* _Description of the task_:
Produce as output only the lines below starting at the line with "According to PET-MAD-S 1.6 (machine-learned potential), SrIrCuZn" and continuing through the line with "At the DFT (PBEsol) level, lithium", each one exactly as written.

[Stored data]
==================================================

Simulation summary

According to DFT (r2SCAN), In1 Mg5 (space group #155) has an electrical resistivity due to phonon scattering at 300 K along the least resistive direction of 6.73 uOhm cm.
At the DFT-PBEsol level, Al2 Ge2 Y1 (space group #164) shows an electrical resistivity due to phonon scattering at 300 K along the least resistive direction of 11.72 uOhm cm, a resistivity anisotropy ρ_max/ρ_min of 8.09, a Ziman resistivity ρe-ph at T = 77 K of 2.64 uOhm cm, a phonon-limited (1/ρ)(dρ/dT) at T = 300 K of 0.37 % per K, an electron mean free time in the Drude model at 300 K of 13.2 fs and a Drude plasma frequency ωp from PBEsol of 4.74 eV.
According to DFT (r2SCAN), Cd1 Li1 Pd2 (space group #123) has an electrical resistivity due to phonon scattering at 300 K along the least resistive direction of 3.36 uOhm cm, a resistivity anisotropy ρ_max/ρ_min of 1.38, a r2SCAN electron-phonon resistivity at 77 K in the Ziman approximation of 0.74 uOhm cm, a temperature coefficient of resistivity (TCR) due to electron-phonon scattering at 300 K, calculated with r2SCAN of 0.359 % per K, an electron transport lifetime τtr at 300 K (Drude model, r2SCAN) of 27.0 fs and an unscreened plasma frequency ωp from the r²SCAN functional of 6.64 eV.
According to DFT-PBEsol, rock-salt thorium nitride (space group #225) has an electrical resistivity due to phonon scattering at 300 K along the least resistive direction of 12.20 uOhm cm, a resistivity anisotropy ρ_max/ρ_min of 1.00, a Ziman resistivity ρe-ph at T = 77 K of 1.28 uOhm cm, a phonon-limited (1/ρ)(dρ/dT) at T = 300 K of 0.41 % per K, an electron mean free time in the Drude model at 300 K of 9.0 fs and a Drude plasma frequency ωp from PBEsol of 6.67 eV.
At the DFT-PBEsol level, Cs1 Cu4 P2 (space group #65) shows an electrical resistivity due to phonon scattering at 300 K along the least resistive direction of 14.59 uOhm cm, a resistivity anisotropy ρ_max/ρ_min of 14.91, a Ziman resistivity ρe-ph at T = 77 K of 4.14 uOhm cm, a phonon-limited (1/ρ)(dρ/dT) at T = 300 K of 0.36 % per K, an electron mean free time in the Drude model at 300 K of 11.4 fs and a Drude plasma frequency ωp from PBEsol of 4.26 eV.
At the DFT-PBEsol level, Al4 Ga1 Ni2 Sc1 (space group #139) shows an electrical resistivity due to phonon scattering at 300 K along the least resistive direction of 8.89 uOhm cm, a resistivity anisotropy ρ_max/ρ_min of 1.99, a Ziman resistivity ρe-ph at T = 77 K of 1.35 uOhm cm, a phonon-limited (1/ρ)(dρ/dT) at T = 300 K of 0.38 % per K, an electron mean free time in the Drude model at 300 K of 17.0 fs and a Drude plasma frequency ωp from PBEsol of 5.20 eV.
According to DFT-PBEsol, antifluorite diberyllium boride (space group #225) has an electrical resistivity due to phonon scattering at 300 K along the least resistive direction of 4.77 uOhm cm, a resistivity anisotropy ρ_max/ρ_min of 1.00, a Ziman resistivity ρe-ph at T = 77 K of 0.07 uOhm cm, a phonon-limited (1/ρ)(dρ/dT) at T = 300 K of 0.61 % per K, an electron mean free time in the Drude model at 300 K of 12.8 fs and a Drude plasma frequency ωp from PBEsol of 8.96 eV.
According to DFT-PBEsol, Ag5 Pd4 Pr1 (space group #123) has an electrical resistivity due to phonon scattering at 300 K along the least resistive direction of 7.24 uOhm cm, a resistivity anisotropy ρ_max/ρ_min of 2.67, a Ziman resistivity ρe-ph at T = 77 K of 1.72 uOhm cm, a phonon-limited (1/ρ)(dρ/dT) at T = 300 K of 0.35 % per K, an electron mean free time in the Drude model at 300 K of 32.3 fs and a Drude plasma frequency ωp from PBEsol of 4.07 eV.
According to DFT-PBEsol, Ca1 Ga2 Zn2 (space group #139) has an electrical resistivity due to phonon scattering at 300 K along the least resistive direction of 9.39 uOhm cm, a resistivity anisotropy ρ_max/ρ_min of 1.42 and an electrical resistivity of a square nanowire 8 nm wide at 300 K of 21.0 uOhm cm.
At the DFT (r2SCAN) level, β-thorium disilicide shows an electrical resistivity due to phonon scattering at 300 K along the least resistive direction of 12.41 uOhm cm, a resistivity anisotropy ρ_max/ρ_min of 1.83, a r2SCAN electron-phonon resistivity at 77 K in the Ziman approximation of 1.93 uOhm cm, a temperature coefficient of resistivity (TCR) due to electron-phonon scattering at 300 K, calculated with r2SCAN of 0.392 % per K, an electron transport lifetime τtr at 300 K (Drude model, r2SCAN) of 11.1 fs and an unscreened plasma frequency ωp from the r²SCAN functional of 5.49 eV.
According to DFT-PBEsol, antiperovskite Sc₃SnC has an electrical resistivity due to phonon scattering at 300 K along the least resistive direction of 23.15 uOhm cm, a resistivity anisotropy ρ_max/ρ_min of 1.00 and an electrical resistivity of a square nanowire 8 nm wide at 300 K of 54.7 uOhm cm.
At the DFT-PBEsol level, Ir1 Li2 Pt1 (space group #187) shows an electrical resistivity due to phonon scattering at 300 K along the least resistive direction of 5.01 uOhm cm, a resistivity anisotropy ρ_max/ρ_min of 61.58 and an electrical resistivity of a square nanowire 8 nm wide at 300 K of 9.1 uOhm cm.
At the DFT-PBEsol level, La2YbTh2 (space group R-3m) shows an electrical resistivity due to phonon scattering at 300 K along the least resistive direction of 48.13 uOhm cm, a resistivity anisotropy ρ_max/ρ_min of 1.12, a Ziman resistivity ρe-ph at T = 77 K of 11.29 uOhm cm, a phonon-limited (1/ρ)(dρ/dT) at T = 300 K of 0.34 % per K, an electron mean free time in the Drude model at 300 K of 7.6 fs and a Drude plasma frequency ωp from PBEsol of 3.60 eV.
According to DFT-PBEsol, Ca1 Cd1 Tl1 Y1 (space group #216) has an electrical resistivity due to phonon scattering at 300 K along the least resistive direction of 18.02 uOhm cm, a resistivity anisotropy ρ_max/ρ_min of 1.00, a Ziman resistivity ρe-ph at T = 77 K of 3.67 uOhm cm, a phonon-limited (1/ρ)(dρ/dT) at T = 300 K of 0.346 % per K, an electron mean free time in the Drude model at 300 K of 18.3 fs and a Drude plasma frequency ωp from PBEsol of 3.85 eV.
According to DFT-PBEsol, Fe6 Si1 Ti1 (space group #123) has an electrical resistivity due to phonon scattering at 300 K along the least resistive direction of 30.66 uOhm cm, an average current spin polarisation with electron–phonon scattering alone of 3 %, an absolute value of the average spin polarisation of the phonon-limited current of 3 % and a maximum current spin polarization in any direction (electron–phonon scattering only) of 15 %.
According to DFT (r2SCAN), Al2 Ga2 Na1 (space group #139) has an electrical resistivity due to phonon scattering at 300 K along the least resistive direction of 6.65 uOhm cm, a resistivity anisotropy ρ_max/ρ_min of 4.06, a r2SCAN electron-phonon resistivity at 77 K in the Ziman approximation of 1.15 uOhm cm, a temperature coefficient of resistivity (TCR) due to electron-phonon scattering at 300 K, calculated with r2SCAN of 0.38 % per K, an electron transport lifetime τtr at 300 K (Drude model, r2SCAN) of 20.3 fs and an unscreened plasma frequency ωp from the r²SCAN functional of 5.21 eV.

==================================================

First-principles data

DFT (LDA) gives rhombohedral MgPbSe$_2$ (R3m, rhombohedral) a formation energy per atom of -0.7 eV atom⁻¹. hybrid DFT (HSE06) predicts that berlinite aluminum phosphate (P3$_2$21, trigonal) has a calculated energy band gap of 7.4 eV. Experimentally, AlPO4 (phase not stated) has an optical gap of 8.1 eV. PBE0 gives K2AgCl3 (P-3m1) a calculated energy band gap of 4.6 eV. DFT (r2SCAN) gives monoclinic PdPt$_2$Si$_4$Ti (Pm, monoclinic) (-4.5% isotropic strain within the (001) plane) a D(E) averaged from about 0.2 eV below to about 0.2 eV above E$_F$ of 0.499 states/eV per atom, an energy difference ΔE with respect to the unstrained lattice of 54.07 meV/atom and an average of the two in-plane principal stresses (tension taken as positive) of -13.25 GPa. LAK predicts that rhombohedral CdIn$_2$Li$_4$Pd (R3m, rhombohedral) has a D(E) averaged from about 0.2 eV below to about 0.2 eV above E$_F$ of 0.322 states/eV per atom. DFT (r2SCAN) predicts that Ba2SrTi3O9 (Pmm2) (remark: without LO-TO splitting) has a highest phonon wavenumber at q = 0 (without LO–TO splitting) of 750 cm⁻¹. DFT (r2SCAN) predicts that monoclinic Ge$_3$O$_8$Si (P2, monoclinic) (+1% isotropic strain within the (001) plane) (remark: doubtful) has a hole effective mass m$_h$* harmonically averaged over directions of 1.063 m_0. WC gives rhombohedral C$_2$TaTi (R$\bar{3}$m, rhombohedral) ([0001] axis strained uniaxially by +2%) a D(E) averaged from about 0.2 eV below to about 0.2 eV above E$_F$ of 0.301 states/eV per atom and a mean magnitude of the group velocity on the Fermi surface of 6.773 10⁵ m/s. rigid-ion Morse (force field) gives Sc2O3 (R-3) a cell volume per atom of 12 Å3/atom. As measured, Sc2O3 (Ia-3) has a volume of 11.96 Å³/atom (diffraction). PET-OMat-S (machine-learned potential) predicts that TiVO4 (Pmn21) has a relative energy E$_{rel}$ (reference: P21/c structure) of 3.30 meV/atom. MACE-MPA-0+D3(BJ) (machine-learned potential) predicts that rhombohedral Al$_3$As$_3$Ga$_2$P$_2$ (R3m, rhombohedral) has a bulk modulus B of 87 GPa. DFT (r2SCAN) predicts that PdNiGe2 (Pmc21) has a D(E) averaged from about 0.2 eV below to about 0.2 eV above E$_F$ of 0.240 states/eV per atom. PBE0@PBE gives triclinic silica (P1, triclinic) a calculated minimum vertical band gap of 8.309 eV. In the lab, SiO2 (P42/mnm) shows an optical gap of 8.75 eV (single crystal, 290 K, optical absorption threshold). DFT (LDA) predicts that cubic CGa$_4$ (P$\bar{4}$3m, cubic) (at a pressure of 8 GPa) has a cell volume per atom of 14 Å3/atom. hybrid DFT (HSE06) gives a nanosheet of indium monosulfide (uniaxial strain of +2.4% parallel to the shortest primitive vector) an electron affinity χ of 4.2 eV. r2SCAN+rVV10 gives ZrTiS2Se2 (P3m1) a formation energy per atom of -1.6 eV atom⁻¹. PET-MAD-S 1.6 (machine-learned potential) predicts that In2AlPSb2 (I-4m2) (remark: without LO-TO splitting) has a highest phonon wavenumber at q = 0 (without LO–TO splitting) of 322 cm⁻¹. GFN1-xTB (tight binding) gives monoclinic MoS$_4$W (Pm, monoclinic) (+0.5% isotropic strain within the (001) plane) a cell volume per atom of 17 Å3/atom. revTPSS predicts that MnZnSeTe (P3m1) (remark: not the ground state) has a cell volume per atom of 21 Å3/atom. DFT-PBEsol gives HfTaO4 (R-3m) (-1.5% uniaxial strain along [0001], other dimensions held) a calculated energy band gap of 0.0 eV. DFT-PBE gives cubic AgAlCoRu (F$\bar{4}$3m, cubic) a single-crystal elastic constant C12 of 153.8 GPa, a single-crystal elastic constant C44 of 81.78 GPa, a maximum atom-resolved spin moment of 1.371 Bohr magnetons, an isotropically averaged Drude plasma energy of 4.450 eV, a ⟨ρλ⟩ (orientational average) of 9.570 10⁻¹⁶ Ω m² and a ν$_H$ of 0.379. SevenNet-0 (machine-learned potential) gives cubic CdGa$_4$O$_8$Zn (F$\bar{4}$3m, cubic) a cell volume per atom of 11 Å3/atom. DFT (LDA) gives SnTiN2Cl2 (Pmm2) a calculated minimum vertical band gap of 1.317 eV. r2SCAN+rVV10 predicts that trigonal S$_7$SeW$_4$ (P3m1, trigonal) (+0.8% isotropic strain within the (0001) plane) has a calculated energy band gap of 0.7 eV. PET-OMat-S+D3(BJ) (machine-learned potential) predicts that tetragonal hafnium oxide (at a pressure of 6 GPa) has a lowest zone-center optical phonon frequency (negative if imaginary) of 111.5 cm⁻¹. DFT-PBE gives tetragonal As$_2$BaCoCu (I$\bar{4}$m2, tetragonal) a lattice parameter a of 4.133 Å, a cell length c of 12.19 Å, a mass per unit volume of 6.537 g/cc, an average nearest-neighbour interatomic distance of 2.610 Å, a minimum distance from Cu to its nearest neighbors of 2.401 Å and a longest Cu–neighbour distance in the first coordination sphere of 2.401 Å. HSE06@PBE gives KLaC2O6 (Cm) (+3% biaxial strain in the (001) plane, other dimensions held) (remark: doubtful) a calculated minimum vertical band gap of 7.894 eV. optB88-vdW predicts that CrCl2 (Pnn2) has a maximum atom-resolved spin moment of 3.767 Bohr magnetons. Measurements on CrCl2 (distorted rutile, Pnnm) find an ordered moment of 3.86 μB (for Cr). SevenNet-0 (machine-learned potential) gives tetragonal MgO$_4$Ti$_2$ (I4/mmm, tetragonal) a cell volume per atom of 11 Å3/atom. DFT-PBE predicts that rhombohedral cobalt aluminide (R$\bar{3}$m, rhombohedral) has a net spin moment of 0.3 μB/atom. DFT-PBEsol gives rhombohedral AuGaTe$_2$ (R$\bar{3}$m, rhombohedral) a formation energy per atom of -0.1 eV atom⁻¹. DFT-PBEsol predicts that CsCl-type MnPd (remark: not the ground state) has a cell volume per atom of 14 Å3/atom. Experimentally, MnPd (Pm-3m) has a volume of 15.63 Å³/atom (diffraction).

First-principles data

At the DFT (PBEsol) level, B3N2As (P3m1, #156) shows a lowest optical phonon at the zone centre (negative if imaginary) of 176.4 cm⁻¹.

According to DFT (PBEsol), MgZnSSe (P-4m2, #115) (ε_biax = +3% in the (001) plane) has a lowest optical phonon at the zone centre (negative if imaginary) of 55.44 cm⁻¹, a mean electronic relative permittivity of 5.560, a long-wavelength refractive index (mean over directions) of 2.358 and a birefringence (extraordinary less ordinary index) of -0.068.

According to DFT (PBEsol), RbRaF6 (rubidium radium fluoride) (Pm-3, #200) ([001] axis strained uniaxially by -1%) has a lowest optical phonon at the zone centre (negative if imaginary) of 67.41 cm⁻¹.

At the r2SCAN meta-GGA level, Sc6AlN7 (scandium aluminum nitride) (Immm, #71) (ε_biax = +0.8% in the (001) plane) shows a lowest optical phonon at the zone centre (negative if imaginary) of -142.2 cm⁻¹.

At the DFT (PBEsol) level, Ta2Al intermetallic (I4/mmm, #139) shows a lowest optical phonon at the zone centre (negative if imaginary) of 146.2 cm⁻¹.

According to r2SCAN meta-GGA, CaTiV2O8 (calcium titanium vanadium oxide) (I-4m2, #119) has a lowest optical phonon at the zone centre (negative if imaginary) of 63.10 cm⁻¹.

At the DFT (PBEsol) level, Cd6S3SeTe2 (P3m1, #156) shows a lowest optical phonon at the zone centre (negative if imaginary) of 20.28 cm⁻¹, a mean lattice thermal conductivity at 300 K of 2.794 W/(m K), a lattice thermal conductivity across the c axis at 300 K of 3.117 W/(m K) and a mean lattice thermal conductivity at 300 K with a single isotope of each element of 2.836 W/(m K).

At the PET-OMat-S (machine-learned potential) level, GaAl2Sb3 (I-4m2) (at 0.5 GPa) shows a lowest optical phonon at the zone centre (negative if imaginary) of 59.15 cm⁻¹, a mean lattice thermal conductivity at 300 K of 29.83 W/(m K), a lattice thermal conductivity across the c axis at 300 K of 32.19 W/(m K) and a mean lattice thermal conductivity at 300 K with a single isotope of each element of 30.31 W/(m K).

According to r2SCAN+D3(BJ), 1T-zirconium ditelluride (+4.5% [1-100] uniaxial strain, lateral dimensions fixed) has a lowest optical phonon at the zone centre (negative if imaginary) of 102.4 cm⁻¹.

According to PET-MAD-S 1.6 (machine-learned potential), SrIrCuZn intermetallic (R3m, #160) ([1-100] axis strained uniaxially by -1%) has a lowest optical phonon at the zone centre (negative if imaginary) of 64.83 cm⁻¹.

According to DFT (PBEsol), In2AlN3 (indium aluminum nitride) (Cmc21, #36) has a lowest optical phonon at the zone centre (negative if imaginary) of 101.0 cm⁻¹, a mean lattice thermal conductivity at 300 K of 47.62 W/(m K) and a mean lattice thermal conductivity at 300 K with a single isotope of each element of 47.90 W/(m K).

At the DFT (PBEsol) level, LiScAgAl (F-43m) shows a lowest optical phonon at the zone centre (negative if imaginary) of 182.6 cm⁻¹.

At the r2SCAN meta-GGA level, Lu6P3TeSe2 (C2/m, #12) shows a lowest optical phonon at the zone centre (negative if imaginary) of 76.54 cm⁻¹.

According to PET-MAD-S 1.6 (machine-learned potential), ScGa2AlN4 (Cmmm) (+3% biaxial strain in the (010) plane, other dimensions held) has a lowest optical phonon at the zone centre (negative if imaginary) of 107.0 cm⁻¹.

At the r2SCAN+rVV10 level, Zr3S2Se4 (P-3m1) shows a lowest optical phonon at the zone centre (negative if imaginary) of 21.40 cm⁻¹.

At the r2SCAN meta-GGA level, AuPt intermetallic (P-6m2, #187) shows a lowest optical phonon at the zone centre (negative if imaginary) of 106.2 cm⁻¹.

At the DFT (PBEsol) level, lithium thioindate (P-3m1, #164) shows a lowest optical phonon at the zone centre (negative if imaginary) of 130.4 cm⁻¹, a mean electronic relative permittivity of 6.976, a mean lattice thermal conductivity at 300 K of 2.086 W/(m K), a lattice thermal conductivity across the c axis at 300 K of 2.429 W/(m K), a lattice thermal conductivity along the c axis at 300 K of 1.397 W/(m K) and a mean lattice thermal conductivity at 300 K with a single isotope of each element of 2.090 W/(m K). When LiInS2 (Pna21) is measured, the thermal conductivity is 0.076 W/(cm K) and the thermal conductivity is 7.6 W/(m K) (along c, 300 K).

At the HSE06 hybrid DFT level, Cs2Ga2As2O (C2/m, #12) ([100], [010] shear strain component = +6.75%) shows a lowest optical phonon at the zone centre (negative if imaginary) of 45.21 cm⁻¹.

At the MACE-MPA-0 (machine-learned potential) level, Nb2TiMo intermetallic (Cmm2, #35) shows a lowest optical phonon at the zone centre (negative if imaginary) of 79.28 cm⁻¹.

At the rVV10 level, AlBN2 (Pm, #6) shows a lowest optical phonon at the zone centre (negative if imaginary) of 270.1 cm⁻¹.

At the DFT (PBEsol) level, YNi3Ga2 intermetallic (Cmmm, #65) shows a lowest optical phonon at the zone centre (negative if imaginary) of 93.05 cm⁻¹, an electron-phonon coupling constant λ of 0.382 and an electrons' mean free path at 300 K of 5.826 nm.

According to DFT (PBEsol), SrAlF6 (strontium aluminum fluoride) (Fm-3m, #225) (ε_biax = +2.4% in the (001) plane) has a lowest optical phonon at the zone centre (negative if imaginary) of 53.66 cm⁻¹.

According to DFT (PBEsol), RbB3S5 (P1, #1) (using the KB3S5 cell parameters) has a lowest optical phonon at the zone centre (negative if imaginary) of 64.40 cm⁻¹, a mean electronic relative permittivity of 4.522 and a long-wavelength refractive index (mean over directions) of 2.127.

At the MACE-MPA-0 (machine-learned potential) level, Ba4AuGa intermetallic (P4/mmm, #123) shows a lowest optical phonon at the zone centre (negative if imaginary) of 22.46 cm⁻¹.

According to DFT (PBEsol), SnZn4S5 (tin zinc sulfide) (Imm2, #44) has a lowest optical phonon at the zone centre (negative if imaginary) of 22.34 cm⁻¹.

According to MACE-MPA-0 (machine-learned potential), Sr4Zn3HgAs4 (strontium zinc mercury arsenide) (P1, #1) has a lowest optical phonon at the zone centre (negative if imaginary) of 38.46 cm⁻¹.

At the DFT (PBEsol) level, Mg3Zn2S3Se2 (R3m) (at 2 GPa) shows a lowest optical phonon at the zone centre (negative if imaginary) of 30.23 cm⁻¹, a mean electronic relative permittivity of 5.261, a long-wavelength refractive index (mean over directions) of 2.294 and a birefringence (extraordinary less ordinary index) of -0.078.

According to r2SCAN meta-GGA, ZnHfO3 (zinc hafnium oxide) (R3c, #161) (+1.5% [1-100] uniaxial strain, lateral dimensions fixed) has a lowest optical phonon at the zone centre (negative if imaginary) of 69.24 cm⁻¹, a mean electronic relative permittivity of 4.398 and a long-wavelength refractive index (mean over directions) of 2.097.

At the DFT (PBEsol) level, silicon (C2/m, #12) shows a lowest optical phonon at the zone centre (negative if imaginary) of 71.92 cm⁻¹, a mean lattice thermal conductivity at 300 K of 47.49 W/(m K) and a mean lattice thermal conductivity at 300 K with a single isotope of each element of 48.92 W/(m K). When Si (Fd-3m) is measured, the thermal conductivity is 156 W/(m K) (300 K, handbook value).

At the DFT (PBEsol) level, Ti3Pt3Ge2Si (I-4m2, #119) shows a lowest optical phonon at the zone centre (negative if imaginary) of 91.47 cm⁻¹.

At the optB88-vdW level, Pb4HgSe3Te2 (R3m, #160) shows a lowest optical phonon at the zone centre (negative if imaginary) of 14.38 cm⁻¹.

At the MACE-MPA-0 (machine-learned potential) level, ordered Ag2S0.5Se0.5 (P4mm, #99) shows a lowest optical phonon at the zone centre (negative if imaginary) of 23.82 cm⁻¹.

==================================================

* _Response box_:
According to PET-MAD-S 1.6 (machine-learned potential), SrIrCuZn intermetallic (R3m, #160) ([1-100] axis strained uniaxially by -1%) has a lowest optical phonon at the zone centre (negative if imaginary) of 64.83 cm⁻¹.

According to DFT (PBEsol), In2AlN3 (indium aluminum nitride) (Cmc21, #36) has a lowest optical phonon at the zone centre (negative if imaginary) of 101.0 cm⁻¹, a mean lattice thermal conductivity at 300 K of 47.62 W/(m K) and a mean lattice thermal conductivity at 300 K with a single isotope of each element of 47.90 W/(m K).

At the DFT (PBEsol) level, LiScAgAl (F-43m) shows a lowest optical phonon at the zone centre (negative if imaginary) of 182.6 cm⁻¹.

At the r2SCAN meta-GGA level, Lu6P3TeSe2 (C2/m, #12) shows a lowest optical phonon at the zone centre (negative if imaginary) of 76.54 cm⁻¹.

According to PET-MAD-S 1.6 (machine-learned potential), ScGa2AlN4 (Cmmm) (+3% biaxial strain in the (010) plane, other dimensions held) has a lowest optical phonon at the zone centre (negative if imaginary) of 107.0 cm⁻¹.

At the r2SCAN+rVV10 level, Zr3S2Se4 (P-3m1) shows a lowest optical phonon at the zone centre (negative if imaginary) of 21.40 cm⁻¹.

At the r2SCAN meta-GGA level, AuPt intermetallic (P-6m2, #187) shows a lowest optical phonon at the zone centre (negative if imaginary) of 106.2 cm⁻¹.

At the DFT (PBEsol) level, lithium thioindate (P-3m1, #164) shows a lowest optical phonon at the zone centre (negative if imaginary) of 130.4 cm⁻¹, a mean electronic relative permittivity of 6.976, a mean lattice thermal conductivity at 300 K of 2.086 W/(m K), a lattice thermal conductivity across the c axis at 300 K of 2.429 W/(m K), a lattice thermal conductivity along the c axis at 300 K of 1.397 W/(m K) and a mean lattice thermal conductivity at 300 K with a single isotope of each element of 2.090 W/(m K). When LiInS2 (Pna21) is measured, the thermal conductivity is 0.076 W/(cm K) and the thermal conductivity is 7.6 W/(m K) (along c, 300 K).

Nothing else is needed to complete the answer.